• **EXERCISE OBJECTIVE**: Search the data for the word "center" and copy out every line that has it.

== MATERIAL PROVIDED

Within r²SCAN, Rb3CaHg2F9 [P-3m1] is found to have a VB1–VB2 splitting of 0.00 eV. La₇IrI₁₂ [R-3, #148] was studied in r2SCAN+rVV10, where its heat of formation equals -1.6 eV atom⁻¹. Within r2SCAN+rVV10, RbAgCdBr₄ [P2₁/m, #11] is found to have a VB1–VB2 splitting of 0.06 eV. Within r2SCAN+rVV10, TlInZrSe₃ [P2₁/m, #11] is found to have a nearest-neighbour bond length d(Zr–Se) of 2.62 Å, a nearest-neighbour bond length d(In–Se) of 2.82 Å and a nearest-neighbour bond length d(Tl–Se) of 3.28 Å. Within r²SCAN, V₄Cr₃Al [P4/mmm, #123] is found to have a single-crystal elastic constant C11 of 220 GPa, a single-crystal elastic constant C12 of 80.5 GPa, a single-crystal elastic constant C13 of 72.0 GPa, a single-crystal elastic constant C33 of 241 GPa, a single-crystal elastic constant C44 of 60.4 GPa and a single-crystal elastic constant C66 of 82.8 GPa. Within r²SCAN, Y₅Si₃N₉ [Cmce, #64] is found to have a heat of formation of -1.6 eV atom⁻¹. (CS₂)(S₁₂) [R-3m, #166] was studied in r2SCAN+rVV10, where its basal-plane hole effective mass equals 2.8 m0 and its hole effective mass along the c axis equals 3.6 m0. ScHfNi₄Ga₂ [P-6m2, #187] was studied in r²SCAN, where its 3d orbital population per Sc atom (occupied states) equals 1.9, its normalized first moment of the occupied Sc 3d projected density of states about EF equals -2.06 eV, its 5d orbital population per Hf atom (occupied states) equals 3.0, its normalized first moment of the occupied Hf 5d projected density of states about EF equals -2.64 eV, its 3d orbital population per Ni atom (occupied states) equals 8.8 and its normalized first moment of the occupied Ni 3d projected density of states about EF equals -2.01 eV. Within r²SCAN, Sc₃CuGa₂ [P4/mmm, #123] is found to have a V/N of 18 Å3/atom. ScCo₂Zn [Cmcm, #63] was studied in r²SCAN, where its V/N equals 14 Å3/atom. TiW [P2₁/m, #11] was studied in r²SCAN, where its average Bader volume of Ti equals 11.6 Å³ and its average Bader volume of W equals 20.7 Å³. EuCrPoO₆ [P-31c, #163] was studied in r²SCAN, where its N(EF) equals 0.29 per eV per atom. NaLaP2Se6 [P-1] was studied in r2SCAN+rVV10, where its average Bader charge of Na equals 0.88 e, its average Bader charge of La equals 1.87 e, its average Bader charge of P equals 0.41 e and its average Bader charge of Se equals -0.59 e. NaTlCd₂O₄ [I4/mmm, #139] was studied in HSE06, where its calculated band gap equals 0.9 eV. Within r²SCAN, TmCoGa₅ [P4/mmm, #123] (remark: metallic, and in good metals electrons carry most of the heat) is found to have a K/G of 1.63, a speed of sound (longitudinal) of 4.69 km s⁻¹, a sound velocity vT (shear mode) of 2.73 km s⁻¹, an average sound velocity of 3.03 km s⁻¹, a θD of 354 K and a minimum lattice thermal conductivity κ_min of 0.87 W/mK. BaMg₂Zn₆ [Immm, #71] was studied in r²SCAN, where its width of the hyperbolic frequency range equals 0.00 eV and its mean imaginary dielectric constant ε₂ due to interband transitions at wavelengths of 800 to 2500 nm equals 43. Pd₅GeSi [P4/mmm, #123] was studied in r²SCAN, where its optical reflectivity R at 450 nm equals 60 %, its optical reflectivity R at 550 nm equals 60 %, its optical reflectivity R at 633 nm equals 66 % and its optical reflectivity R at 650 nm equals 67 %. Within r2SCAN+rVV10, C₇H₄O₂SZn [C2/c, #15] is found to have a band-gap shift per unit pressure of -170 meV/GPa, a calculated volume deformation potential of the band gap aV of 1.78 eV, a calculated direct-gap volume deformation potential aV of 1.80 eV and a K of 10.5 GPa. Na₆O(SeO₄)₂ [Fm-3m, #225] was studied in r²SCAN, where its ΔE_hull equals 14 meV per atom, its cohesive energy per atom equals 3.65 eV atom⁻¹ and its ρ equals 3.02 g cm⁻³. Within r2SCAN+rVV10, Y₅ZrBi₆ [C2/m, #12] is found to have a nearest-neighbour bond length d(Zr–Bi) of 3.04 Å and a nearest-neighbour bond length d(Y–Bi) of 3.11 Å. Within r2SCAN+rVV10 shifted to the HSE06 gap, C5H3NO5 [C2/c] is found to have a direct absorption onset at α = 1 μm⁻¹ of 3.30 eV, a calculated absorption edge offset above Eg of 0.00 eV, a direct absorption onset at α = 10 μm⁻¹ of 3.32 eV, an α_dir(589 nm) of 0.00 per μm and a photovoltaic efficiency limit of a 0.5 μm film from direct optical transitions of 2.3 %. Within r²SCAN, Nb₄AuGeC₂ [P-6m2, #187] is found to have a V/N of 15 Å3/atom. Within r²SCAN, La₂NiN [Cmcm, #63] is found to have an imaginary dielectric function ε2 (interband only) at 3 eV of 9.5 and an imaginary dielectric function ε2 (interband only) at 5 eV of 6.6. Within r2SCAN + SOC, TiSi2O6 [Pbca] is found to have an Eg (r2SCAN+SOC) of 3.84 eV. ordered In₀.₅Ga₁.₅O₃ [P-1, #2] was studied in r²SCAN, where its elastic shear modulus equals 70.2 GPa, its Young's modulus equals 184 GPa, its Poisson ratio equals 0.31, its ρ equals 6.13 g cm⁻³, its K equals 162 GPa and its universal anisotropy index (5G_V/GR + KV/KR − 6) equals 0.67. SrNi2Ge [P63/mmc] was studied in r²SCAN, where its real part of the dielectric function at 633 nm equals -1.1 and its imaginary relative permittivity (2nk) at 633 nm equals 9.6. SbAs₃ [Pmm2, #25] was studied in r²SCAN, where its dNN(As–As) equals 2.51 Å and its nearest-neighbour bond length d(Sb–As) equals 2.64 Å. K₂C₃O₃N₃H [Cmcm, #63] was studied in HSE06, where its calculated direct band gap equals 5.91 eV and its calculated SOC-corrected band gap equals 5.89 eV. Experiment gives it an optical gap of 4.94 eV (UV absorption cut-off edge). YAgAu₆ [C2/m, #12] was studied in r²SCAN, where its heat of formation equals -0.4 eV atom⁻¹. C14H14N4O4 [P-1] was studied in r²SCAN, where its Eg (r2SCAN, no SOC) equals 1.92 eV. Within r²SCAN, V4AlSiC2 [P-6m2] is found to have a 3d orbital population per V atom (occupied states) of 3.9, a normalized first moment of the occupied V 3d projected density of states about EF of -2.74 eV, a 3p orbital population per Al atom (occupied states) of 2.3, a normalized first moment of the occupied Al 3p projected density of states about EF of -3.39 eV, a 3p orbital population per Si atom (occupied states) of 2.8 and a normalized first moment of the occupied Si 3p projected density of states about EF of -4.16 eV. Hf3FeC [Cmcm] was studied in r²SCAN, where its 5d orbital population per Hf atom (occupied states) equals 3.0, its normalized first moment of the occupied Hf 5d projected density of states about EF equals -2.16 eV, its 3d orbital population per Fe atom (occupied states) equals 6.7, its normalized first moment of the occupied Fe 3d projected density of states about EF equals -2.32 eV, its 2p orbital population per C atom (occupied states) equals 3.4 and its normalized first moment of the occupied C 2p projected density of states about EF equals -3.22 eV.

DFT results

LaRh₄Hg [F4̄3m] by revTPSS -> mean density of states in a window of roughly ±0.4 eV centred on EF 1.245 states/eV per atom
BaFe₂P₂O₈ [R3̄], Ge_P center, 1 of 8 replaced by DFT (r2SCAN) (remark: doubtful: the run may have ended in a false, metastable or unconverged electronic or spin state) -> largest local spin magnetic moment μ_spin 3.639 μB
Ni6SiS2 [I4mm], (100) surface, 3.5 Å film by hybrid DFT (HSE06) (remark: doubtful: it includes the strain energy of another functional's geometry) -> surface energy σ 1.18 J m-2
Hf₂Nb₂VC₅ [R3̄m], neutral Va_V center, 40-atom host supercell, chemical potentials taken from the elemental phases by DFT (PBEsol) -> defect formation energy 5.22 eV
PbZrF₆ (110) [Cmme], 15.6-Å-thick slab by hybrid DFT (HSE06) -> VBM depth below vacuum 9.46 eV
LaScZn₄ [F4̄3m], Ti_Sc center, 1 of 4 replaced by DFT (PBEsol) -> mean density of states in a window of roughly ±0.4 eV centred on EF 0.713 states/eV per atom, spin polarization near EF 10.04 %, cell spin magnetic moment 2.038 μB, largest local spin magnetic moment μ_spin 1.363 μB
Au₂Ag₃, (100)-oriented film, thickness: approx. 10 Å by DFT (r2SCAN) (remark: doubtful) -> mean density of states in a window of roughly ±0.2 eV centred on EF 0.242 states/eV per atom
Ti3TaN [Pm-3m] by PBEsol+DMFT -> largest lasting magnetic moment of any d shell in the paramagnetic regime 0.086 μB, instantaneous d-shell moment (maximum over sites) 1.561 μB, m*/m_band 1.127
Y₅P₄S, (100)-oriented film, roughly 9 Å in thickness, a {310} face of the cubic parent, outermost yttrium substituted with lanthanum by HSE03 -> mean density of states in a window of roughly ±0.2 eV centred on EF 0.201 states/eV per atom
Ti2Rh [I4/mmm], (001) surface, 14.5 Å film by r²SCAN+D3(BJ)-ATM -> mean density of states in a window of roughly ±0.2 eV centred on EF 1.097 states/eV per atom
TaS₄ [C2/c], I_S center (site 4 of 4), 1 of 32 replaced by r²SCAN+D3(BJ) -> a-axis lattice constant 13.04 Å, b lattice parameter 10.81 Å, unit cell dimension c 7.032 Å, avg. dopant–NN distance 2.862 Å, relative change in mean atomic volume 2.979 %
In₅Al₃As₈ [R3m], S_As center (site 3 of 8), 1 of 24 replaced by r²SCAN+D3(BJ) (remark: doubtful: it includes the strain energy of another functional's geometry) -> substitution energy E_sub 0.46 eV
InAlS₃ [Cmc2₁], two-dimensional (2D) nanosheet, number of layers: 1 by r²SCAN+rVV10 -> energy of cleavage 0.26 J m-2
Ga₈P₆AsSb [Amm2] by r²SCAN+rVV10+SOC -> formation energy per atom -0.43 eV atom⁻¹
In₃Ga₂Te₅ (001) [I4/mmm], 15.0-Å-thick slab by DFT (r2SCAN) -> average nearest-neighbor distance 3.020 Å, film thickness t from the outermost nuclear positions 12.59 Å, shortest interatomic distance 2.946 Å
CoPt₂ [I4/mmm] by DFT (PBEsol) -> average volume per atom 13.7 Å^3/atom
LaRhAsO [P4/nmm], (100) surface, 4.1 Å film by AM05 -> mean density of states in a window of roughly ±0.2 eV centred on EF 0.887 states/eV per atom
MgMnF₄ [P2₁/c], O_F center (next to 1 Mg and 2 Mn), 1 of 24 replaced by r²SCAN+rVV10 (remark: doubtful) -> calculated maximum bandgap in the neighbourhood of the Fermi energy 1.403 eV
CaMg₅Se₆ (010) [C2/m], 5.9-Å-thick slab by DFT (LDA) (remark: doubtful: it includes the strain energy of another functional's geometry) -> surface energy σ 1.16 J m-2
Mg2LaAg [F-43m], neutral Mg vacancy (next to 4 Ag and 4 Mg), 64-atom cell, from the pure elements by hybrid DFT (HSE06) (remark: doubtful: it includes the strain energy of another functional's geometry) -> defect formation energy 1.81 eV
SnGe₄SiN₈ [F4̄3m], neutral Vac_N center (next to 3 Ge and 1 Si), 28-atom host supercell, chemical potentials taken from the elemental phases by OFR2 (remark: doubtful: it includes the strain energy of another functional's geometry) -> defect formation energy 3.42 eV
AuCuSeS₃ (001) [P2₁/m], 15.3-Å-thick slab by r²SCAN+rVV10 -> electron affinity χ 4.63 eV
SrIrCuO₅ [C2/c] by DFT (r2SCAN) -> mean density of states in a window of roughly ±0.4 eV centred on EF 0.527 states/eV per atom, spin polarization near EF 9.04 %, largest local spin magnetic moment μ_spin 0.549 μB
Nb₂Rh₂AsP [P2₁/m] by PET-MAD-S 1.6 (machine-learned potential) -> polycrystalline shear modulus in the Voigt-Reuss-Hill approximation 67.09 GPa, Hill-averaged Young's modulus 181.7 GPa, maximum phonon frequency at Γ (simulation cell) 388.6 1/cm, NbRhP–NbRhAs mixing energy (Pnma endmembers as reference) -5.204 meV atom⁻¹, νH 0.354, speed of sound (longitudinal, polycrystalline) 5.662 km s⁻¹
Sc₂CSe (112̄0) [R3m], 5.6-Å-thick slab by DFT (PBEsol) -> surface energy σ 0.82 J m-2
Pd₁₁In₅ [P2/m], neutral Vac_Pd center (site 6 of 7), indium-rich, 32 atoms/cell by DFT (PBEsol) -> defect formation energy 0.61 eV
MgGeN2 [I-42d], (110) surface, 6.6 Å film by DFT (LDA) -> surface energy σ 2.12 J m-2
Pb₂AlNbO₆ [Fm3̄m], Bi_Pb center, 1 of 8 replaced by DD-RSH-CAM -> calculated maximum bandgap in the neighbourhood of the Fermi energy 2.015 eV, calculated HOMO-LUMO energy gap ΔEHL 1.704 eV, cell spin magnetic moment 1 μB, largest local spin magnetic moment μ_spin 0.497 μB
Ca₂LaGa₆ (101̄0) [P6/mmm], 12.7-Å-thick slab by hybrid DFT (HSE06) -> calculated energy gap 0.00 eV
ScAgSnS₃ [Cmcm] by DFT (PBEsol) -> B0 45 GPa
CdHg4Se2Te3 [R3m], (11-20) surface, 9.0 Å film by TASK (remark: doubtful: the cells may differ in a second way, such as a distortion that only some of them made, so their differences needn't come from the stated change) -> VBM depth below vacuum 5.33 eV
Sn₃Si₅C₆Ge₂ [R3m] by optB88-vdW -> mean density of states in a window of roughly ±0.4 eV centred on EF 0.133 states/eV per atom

====

• **FINAL ANSWER**:
BaFe₂P₂O₈ [R3̄], Ge_P center, 1 of 8 replaced by DFT (r2SCAN) (remark: doubtful: the run may have ended in a false, metastable or unconverged electronic or spin state) -> largest local spin magnetic moment μ_spin 3.639 μB
Hf₂Nb₂VC₅ [R3̄m], neutral Va_V center, 40-atom host supercell, chemical potentials taken from the elemental phases by DFT (PBEsol) -> defect formation energy 5.22 eV
LaScZn₄ [F4̄3m], Ti_Sc center, 1 of 4 replaced by DFT (PBEsol) -> mean density of states in a window of roughly ±0.4 eV centred on EF 0.713 states/eV per atom, spin polarization near EF 10.04 %, cell spin magnetic moment 2.038 μB, largest local spin magnetic moment μ_spin 1.363 μB
TaS₄ [C2/c], I_S center (site 4 of 4), 1 of 32 replaced by r²SCAN+D3(BJ) -> a-axis lattice constant 13.04 Å, b lattice parameter 10.81 Å, unit cell dimension c 7.032 Å, avg. dopant–NN distance 2.862 Å, relative change in mean atomic volume 2.979 %
In₅Al₃As₈ [R3m], S_As center (site 3 of 8), 1 of 24 replaced by r²SCAN+D3(BJ) (remark: doubtful: it includes the strain energy of another functional's geometry) -> substitution energy E_sub 0.46 eV
MgMnF₄ [P2₁/c], O_F center (next to 1 Mg and 2 Mn), 1 of 24 replaced by r²SCAN+rVV10 (remark: doubtful) -> calculated maximum bandgap in the neighbourhood of the Fermi energy 1.403 eV
SnGe₄SiN₈ [F4̄3m], neutral Vac_N center (next to 3 Ge and 1 Si), 28-atom host supercell, chemical potentials taken from the elemental phases by OFR2 (remark: doubtful: it includes the strain energy of another functional's geometry) -> defect formation energy 3.42 eV
Pd₁₁In₅ [P2/m], neutral Vac_Pd center (site 6 of 7), indium-rich, 32 atoms/cell by DFT (PBEsol) -> defect formation energy 0.61 eV
Pb₂AlNbO₆ [Fm3̄m], Bi_Pb center, 1 of 8 replaced by DD-RSH-CAM -> calculated maximum bandgap in the neighbourhood of the Fermi energy 2.015 eV, calculated HOMO-LUMO energy gap ΔEHL 1.704 eV, cell spin magnetic moment 1 μB, largest local spin magnetic moment μ_spin 0.497 μB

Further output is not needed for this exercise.